Brussels' proposed budget deficit cuts would be "suicide" for Italy’s economy, said Italy's Economy Minister Giovanni Tria on Friday. The financial market has been impacted by the duel between Rome and Brussels with an increase in the yield spread between German and Italian debt – a measure that is commonly used as a measure for risks for European investors.
 
According to analysts, this tussle is likely to continue the ground work for ultimately imposing possible sanctions on Italy is being done by the EU. However, there is no history of any EU member state being fined for not following the EU fiscal norms.
 
The question that investors are eager to know however is the reaction of the markets to this debacle.
 
"Continued pressure from the EU, further ratings downgrades and even higher risk spreads will force Rome to soften its policies by just enough in coming months to stave off an immediate debt crisis," Florian Hense, economist at Berenberg said.
 
Since May, there has been a steady increase in yields on Italian debts. This coincided with Five Star Movement and Lega – the two populist parties in Italy got together to form the government in Rome. Given the fact that the debt burden on Italy is huge, investors have been jittery about the spending plans of the Italian government.

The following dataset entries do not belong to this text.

Calculated properties

Formula; Space group; Functional; Calculated energy band gap [eV]
monoclinic ordered Si₀.₂₅Ge₀.₇₅O₂; C2; PBE0; 6.47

At the ωB97M-V//ωB97X-D3(BJ) level, the SiH₃⁺ + Al(SiH₃) + 2e⁻ fragmentation channel of gas-phase Al(SiH₃)₂ under electron impact (remark: not checked against measurements) shows a thermochemical threshold energy at 0 K of 9.52 eV.
According to CCSD(T)//ωB97X-D3(BJ), the gas-phase ion-pair formation e⁻ + WCl(OH) → W(OH)⁺ + Cl⁻ + e⁻ (remark: not checked against measurements; a ground state's spin is unsure) has a thermochemical threshold energy at 0 K of 8.67 eV.
At the B2GP-PLYP-D3(BJ)//ωB97X-D3(BJ) level, dissociative electron ionisation of an isolated Fe(PF₃)₃ molecule into Fe(PF₃)₂⁺, neutral PF₃ and 2 outgoing electrons (remark: not checked against measurements; spin-contaminated) shows a thermochemical threshold energy at 0 K of 7.85 eV.
According to ωB97M-V//ωB97X-D3(BJ), the gas-phase DEA reaction SnH₃(NH₂) + e⁻ → SnH₂(NH₂)⁻ + H (remark: not checked against measurements) has a thermochemical threshold energy at 0 K of 1.31 eV.
At the ωB97M-V//ωB97X-D3(BJ) level, the gas-phase ion-pair formation e⁻ + Ru(allyl)(CO)2 → Ru(CO)2⁺ + allyl⁻ + e⁻ (remark: not checked against measurements) shows a thermochemical threshold energy at 0 K of 9.95 eV.
At the ωB97M-V//ωB97X-D3(BJ) level, the gas-phase dissociative ionization e⁻ + BCl3 → BCl2⁺ + Cl + 2 e⁻ (remark: not checked against measurements) shows a thermochemical threshold energy at 0 K of 12.37 eV.
According to PBE0-D3(BJ)//ωB97X-D3(BJ), the gas-phase ion-pair formation e⁻ + BClBr → BCl⁺ + Br⁻ + e⁻ (remark: not checked against measurements) has a thermochemical threshold energy at 0 K of 9.46 eV.
At the ωB97M-V//ωB97X-D3(BJ) level, the gas-phase dissociative electron attachment e⁻ + MoF5(NH2) → MoF4(NH2) + F⁻ (remark: not checked against measurements) shows a thermochemical threshold energy at 0 K of -0.30 eV.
DFT results

GFN1-xTB (tight binding) predicts that AlGa₂PAs₂ [Imm2] has a lowest Γ-point phonon frequency excluding acoustic modes (imaginary reported as negative) of 63.98 cm⁻¹.
MACE-MPA-0 (machine-learned potential) predicts that YSc6GaN8 [Pmm2] has a ΔHf of -1.64 eV atom⁻¹.
PBEsol predicts that ordered Si₀.₈₇₅Ge₀.₁₂₅ [P4̄3m] (remark: doubtful: the gap is so narrow that the bands may be inverted) has a harmonic average of the effective mass of holes over crystal directions of 0.209 m_e.
PBE predicts that SnZrPb₂O₆ [Pmm2] has a ΔHf of -1.87 eV atom⁻¹.
PET-OMat-S+D3(BJ) (machine-learned potential) predicts that chalcopyrite CdSiAs₂ [I4̄2d] (+1.5% biaxial strain in the (001) plane) has a volume of 24.0 Å^3/atom.
r²SCAN+rVV10 gives ordered In₀.₂₅Ga₀.₇₅S [P3m1] (-1% biaxial strain in the (0001) plane) a volume of 22.4 Å^3/atom.
PBE predicts that ordered Ta₀.₅Nb₀.₅Co₃ [P4/mmm] (+4.5% uniaxial strain along [001]) has an electronic density of states near the Fermi level (within about 0.2 eV) of 1.036 states/eV per atom.
r2SCAN gives Nb₂MgBa₃O₉ [P3̄m1] (-2.4% uniaxial strain along [0001]) a volume of 13.5 Å^3/atom. As measured, unstrained Nb2MgBa3O9 (P-3m1) has a volume of 13.64 Å³/atom (diffraction).
PBEsol predicts that ordered MgSe₀.₂₅Te₀.₇₅ [P4̄m2] has a ΔHf of -0.91 eV atom⁻¹.
rigid-ion Morse (force field) gives ZrGe₂SiO₈ [C2] (-1.5% biaxial strain in the (001) plane) a volume of 18.5 Å^3/atom.
LDA predicts that MoNbS₄ [Cm] (on the lattice of NbMoSe4) has an electronic density of states near the Fermi level (within about 0.2 eV) of 0.440 states/eV per atom.
PBE+D3 gives GaInO₃ [Cm] (+3% uniaxial strain along [010]) a me* of 0.16 m_e.
PBEsol gives VCa₃O₄ [Pm3̄m] a Hill shear modulus of 88.51 GPa, a modulus of elasticity (Hill average) of 216.6 GPa, a maximum atom-resolved spin moment of 2.174 Bohr magnetons, a Poisson's ratio from the Hill-averaged bulk and shear moduli of 0.224, a vL (polycrystal) of 7.942 km s⁻¹ and a transverse sound velocity vt of the polycrystalline aggregate of 4.739 km s⁻¹.
PET-OMat-S (machine-learned potential) gives Mo a bulk modulus B0 of 246 GPa. In the lab, Mo (Im-3m) shows a bulk modulus of 272.5 GPa (bcc).
PBEsol gives a sheet of VSe2 (-0.5% uniaxial strain along a shortest lattice vector) (remark: not the ground state; doubtful) an electronic density of states near the Fermi level (within about 0.2 eV) of 0.739 states/eV per atom, a spin polarization P close to the Fermi level of -10.98 % and a maximum atom-resolved spin moment of 0.238 Bohr magnetons.
PBE+D3(BJ) gives KI [P63/mmc] (at 2 GPa) a lowest Γ-point phonon frequency excluding acoustic modes (imaginary reported as negative) of 64.20 cm⁻¹.
LDA predicts that ordered Cd₀.₅Zn₀.₅Se [R3m] (+2% biaxial strain in the (0001) plane) has a strain perpendicular to the (0001) plane of -1.564 %.
PW91 predicts that GeSi3O8 [P321] (P321 order with 12% unlike pairs) (remark: doubtful: it includes the strain energy of another functional's geometry) has an energy difference ΔE with respect to the P3 ordered configuration of -5.225 meV/atom.
r2SCAN gives SnGe2Si3N8 [Pm] (at 5 GPa) a distance from Si to its farthest first-shell neighbor of 1.793 Å and a ΔV/V of -2.939 %.
PBE predicts that W₂TeO₉ [Cm] has an energy difference ΔE with respect to the Cmmm ordered configuration of -12.88 meV/atom.
PBE gives alpha-Sn [Fd-3m] a volume of 36.8 Å^3/atom. Experimentally, Sn (Fd-3m) has a volume of 34.19 Å³/atom (diffraction).
optB88-vdW gives BaGeCl₄ [P4/nmm] a volume of 27.3 Å^3/atom.
PBEsol gives Hg₄Ni [Im3̄m] (at 1.5 GPa) a volume of 21.4 Å^3/atom.
r2SCAN predicts that VO₂ [I4₁/amd] has a crystallographic density Dx of 4.245 g/cm³, a mean nearest-neighbour distance of 1.898 Å, a cell length a of 3.776 Å, a c-axis lattice parameter of 9.102 Å and a mean distance d_avg of the 6 nearest atoms from the V site of 1.916 Å. In experiments on VO2 (P21/c), the density is 4.65 g/cm³.
HSE06@PBE predicts that γ-Si₃N₄ (+1.6% biaxial strain in the (001) plane, other dimensions held) has a computed minimum direct band gap of 4.481 eV. In experiments on unstrained Si3N4 (Fd-3m), the band gap is 4.85 eV (powder, soft X-ray emission and absorption).
r2SCAN predicts that HfTa2Nb2C5 [R-3m] has an electronic density of states near the Fermi level (within about 0.2 eV) of 0.258 states/eV per atom.
PW91+U predicts that WHfEuKO₆ [F4̄3m] (at 6 GPa) (remark: doubtful) has an electronic density of states near the Fermi level (within about 0.2 eV) of 0.196 states/eV per atom and a spin polarization P close to the Fermi level of 0.86 %.
MACE-MPA-0 (machine-learned potential) gives Pb2SSe [R-3m] (at 1 GPa) a lowest Γ-point phonon frequency excluding acoustic modes (imaginary reported as negative) of 48.56 cm⁻¹.
LDA gives TlAg [P4/mmm] (on the lattice of AgCd) a stiffness matrix element C33 of 193.5 GPa, a stiffness matrix element C44 of 25.88 GPa, a Poisson's ratio from the Hill-averaged bulk and shear moduli of 0.463, a vL (polycrystal) of 3.471 km s⁻¹, a transverse sound velocity vt of the polycrystalline aggregate of 0.915 km s⁻¹ and a Debye temperature from elastic constants of 120.0 K.
PBEsol gives C14 ScFe2 [P63/mmc] (-1% biaxial strain in the (10-10) plane) a c-axis lattice parameter of 7.842 Å, a crystallographic density Dx of 6.605 g/cm³, a mean nearest-neighbour distance of 2.522 Å, a min. Fe–1NN distance of 2.362 Å, a distance from Fe to its farthest first-shell neighbor of 2.443 Å and a strain perpendicular to the (101̄0) plane of 0.713 %. Experimentally, ScFe2 (P63/mmc) has a = 4.954, c = 8.104 Å (powder, energy-dispersive XRD at zero pressure).
PBE predicts that PbSn₄S₃Te₂ [R3m] (remark: doubtful: the gap is so narrow that the bands may be crossed or inverted) has a computed minimum direct band gap of 0.173 eV.
PBEsol predicts that TiSe [P6₃/mmc] has a crystallographic density Dx of 6.374 g/cm³, a mean nearest-neighbour distance of 2.573 Å, a cell length a of 3.360 Å, a c-axis lattice parameter of 6.759 Å and a mean distance d_avg of the 6 nearest atoms from the Se site of 2.573 Å. In the lab, it shows a = 3.572, c = 6.205 Å (NiAs type).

The debt on Italy is the second largest in the EU and is about 130 per cent of its gross domestic product.
 
"The true guardians of fiscal discipline will be, as usual, financial markets," Lorenzo Codogno, chief economist at LC Macro Advisors said in a note to clients Thursday.
 
The Italian economy would be at risk because of rising interest rates. It would not only be difficult for the Italian government to fund itself, the Italian banking system would also come under additional pressure.